The response must be a precise copy of the records that follow.
[[ Available data open ]]
First-principles data

| compound | space group | system | theory | calculated minimum direct band gap [eV] | experiment |
|---|---|---|---|---|---|
| HfSnS₄ | #7 | - | PBE0 | 2.026 | - |
| Al₇Ga₂P₃As₆ | #8 | -4.5% uniaxial strain along [100], other dimensions held | HSE06@PBE | 2.358 | - |
| P₄S₅ (tetraphosphorus pentasulfide) | #11 | -0.75% uniaxial strain along [001] | rev-vdW-DF2 | 2.112 | - |
| Cs2NaYCl6 | Fm-3m | at 0.5 GPa | HSE06@PBE | 6.683 | - |
| H₂O (dihydrogen monoxide) | #102 | +3.6% uniaxial strain along [001] | GW (G0W0 from PBE) | 8.995 | unstrained H2O (ice, P63/mmc): optical gap 7.4 eV (ultraviolet absorption edge) |
| ZnCdGa₄Se₈ | #5 | - | HSE06@PBE | 2.292 | - |
| Sn₄S₅Se₃ | #8 | -1.5% biaxial strain in the (001) plane | DFT (PBE) | 0.554 | unstrained SnS1.25Se0.75 (alloy, P-3m1): optical gap 1.71 eV (300 K, piezoreflectance) |
| zinc-blende ZnS | #216 | +0.75% uniaxial strain along [111] | MS2 | 2.456 | unstrained ZnS (zincblende, F-43m): band gap 3.66 eV (300 K, direct) |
[[ Available data closed ]]
*Problem solution*.
First-principles data

| compound | space group | system | theory | calculated minimum direct band gap [eV] | experiment |
|---|---|---|---|---|---|
| HfSnS₄ | #7 | - | PBE0 | 2.026 | - |
| Al₇Ga₂P₃As₆ | #8 | -4.5% uniaxial strain along [100], other dimensions held | HSE06@PBE | 2.358 | - |
| P₄S₅ (tetraphosphorus pentasulfide) | #11 | -0.75% uniaxial strain along [001] | rev-vdW-DF2 | 2.112 | - |
| Cs2NaYCl6 | Fm-3m | at 0.5 GPa | HSE06@PBE | 6.683 | - |
| H₂O (dihydrogen monoxide) | #102 | +3.6% uniaxial strain along [001] | GW (G0W0 from PBE) | 8.995 | unstrained H2O (ice, P63/mmc): optical gap 7.4 eV (ultraviolet absorption edge) |
| ZnCdGa₄Se₈ | #5 | - | HSE06@PBE | 2.292 | - |
| Sn₄S₅Se₃ | #8 | -1.5% biaxial strain in the (001) plane | DFT (PBE) | 0.554 | unstrained SnS1.25Se0.75 (alloy, P-3m1): optical gap 1.71 eV (300 K, piezoreflectance) |
| zinc-blende ZnS | #216 | +0.75% uniaxial strain along [111] | MS2 | 2.456 | unstrained ZnS (zincblende, F-43m): band gap 3.66 eV (300 K, direct) |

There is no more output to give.